=== Exercise goal ===
All that should come back is the lines of the data below from the one containing "rhombohedral SbAsTe2Se |" to the one containing "DFT-r2SCAN | 122 | - |", inclusive, exactly as they stand.
START Supplied material
First-principles data

| Compound | Space group | Functional | Bulk modulus B0 [GPa] | expt. |
|---|---|---|---|---|
| La2Pd11Ga3Th4O10 | I4/mmm | DFT-r2SCAN | 149 | - |
| monoclinic Ga2CaP2 | P2/m, No. 10 | DFT-r2SCAN | 68 | - |
| half-Heusler CoTiSb | F-43m, No. 216 | DFT-r2SCAN | 154 | - |
| rhombohedral In4ZnON4 | R3m, No. 160 | r2SCAN+rVV10 | 141 | - |
| orthorhombic Mo2TiSi6 | Fmmm, No. 69 | DFT-r2SCAN | 193 | - |
| hexagonal RhTc3Y2 | P6_3/mmc, No. 194 | DFT-PBEsol | 178 | - |
| trigonal MnCo2NiAg4O8 | P312, No. 149 | r2SCAN+U | 169 | - |
| orthorhombic Be2BO4H | Pbca, No. 61 | DFT-r2SCAN | 80 | - |
| tetragonal Be6GeO8 | P-42m, No. 111 | DFT-r2SCAN | 188 | - |
| cubic NiMgTe | F-43m, No. 216 | DFT-r2SCAN | 88 | - |
| Zn3Al2Si7Se4 | P-4m2 | DFT-r2SCAN | 75 | - |
| tetragonal HgAu5Si | P4/mmm, No. 123 | DFT-r2SCAN | 128 | - |
| rhombohedral SbAsTe2Se | R3m, No. 160 | r2SCAN+rVV10 | 33 | - |
| cubic Nb6SiSb | F4_132, No. 210 | DFT-r2SCAN | 182 | - |
| rhombohedral CsClF2 | R-3m, No. 166 | DFT-r2SCAN | 21 | - |
| tetragonal TaHgO3 | P-4n2, No. 118 | DFT-r2SCAN | 132 | - |
| hexagonal VN | P6_3mc, No. 186 | DFT-r2SCAN | 245 | VN (B1, Fm-3m): bulk modulus 268 GPa (film on MgO substrate) |
| hexagonal In2NiSr6 | P-62m, No. 189 | DFT-PBEsol | 24 | - |
| hexagonal Ni3W3B2 | P-62m, No. 189 | DFT-r2SCAN | 308 | - |
| monoclinic Lu2Ca2NaAsS4 | C2/m, No. 12 | DFT-r2SCAN | 63 | - |
| L10 ZrHg | P4/mmm | DFT-PBEsol | 117 | - |
| AgCuHgZnBr6 | P2 | r2SCAN+rVV10 | 19 | - |
| tetragonal NiLaC | P4_2/mmc, No. 131 | DFT-r2SCAN | 122 | - |
| monoclinic Sc5Cu9Se12 | P2, No. 3 | r2SCAN+rVV10 | 73 | - |
| K2Sn2O3 | I213 | DFT-r2SCAN | 27 | - |
| rhombohedral InGeAsS | R3m, No. 160 | r2SCAN+rVV10 | 33 | - |
| Si7C8P | F-43m | DFT-r2SCAN | 229 | - |
| orthorhombic Nb2Bi4PbO11Te | Pmc2_1, No. 26 | DFT-r2SCAN | 58 | - |
| orthorhombic Ga2Te3 | Imm2, No. 44 | r2SCAN+rVV10 | 30 | - |
| monoclinic CrFeBi2O6 | Pc, No. 7 | r2SCAN+U | 117 | - |
| rhombohedral NiFe3SrP12 | R-3, No. 148 | DFT-r2SCAN | 153 | - |
| La3AlO | Pm-3m | r2SCAN+rVV10 | 73 | - |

Calculated properties

- half-Heusler ScNiBi, ε_biax = -1.6% in the (001) plane: PBE (remark: without LO-TO splitting) highest zone-center phonon 227 cm⁻¹
- ilmenite-type ZnSnO3 (R-3): HSE06@PBE calculated band gap 3.24 eV; vs measured: band gap 3.7 eV (powder, optical absorption)
- Ni3Cu3Sn2 (#187), sheared by +4.5% between the [11-20] and [1-100] axes: PBEsol calculated band gap 0.00 eV
- Sn2CGe (#8): PBE density of states within about 0.2 eV of the Fermi level 0.091 states/eV per atom
- In4P2AsSb (#115), external pressure of 4 GPa: PBEsol lowest optical phonon at the zone centre (negative if imaginary) 33.91 cm⁻¹
- Li2MnTa3O8 (R3m): MACE-MPA-0 (machine-learned potential) bulk modulus 92 GPa
- YBiSbO4Br (#139), ε_biax = +0.75% in the (001) plane: PBEsol lowest optical phonon at the zone centre (negative if imaginary) 61.39 cm⁻¹
- Li4In2GaAs (#166): AM05 volume 17.3 Å³ per atom
- Ge2BiSb3Te8 (Cm): RPBE calculated band gap 0.00 eV
- TaSe2, 2D sheet, constrained to the TaS2 lattice: PBEsol density of states within about 0.2 eV of the Fermi level 0.617 states/eV per atom
- MnNiGa2 (#225): rSCAN (remark: doubtful) density of states within about 0.2 eV of the Fermi level 0.464 states/eV per atom
- MgCdHF3 (#63), external pressure of 9 GPa: PBEsol lattice constant a 6.762 Å, lattice constant b 6.203 Å, lattice constant c 6.461 Å, density 4.773 g/cm³, mean distance to the nearest neighbour 1.849 Å, shortest distance from H to its first shell of neighbours 1.722 Å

Calculated properties

crystal, symmetry, case, theory, remark, specific surface energy [J/m2]
trigonal Al2AsSb, No. 156, "(11-20)-oriented surface, 10.4 Å film", PBEsol, -, 0.56
tetragonal silver gallium sulfide, -, "(110)-oriented surface, 4.0 Å film", LDA, doubtful: it includes the strain energy of another functional's geometry, 0.49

First-principles data

monoclinic TiW₂O₆ (space group No. 14); r²SCAN+U; energy of formation -2.4 eV/atom
cubic CsTlCrGeBr₆ (space group No. 216); r²SCAN+rVV10; energy of formation -1.1 eV/atom
Rb2Se2O7 (space group P1); r²SCAN; energy of formation -1.2 eV/atom
trigonal K₃Mg₃Co₅Te₄O₂₄ (space group No. 149), nonmagnetic calculation; r²SCAN+rVV10; energy of formation -1.6 eV/atom
AgCo2InTe6 (space group P21/c); r²SCAN+rVV10; energy of formation -0.2 eV/atom
monoclinic IrWO₅ (space group No. 14); r²SCAN+rVV10; energy of formation -1.7 eV/atom
tetragonal CaCuMgVSe₄ (space group No. 129); r²SCAN; energy of formation -1.1 eV/atom
monoclinic V₂MoO₇ (space group No. 14); r²SCAN+U+rVV10; energy of formation -2.2 eV/atom
trigonal Zn₃InBi₃ (space group No. 143); r²SCAN+rVV10; energy of formation 0.0 eV/atom
Ir2SiO6 (space group P21); r²SCAN; energy of formation -1.6 eV/atom
MgCoAlGeO6 (space group R-3); r²SCAN; energy of formation -2.3 eV/atom
trigonal AlSiTe₃ (space group No. 162); r²SCAN; energy of formation -0.3 eV/atom
orthorhombic DyVO₄ (dysprosium orthovanadate) (space group No. 60); r²SCAN; energy of formation -3.3 eV/atom
orthorhombic Al₃B₂ (space group No. 65); r²SCAN; energy of formation 0.2 eV/atom
triclinic Ge₃MoO₉ (space group No. 1); r²SCAN; energy of formation -1.8 eV/atom
trigonal CoBTe₃ (space group No. 147); r²SCAN+rVV10; energy of formation 0.1 eV/atom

Computed values

| compound | space group | method | result |
|---|---|---|---|
| InGeMoO6 | P42nm | r2SCAN+U and HSE06 | elastic tensor component C11 307 GPa; elastic tensor component C12 195 GPa; elastic tensor component C13 167 GPa; elastic tensor component C33 429 GPa; elastic tensor component C44 102 GPa; elastic tensor component C66 206 GPa |
| InSbSe | Pm | r2SCAN+rVV10 and r2SCAN | elastic tensor component C11 44.3 GPa; elastic tensor component C12 17.8 GPa; elastic tensor component C13 8.0 GPa; elastic tensor component C22 68.6 GPa; elastic tensor component C23 10.2 GPa; elastic tensor component C33 27.6 GPa |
END Supplied material
=== Reply ===
| rhombohedral SbAsTe2Se | R3m, No. 160 | r2SCAN+rVV10 | 33 | - |
| cubic Nb6SiSb | F4_132, No. 210 | DFT-r2SCAN | 182 | - |
| rhombohedral CsClF2 | R-3m, No. 166 | DFT-r2SCAN | 21 | - |
| tetragonal TaHgO3 | P-4n2, No. 118 | DFT-r2SCAN | 132 | - |
| hexagonal VN | P6_3mc, No. 186 | DFT-r2SCAN | 245 | VN (B1, Fm-3m): bulk modulus 268 GPa (film on MgO substrate) |
| hexagonal In2NiSr6 | P-62m, No. 189 | DFT-PBEsol | 24 | - |
| hexagonal Ni3W3B2 | P-62m, No. 189 | DFT-r2SCAN | 308 | - |
| monoclinic Lu2Ca2NaAsS4 | C2/m, No. 12 | DFT-r2SCAN | 63 | - |
| L10 ZrHg | P4/mmm | DFT-PBEsol | 117 | - |
| AgCuHgZnBr6 | P2 | r2SCAN+rVV10 | 19 | - |
| tetragonal NiLaC | P4_2/mmc, No. 131 | DFT-r2SCAN | 122 | - |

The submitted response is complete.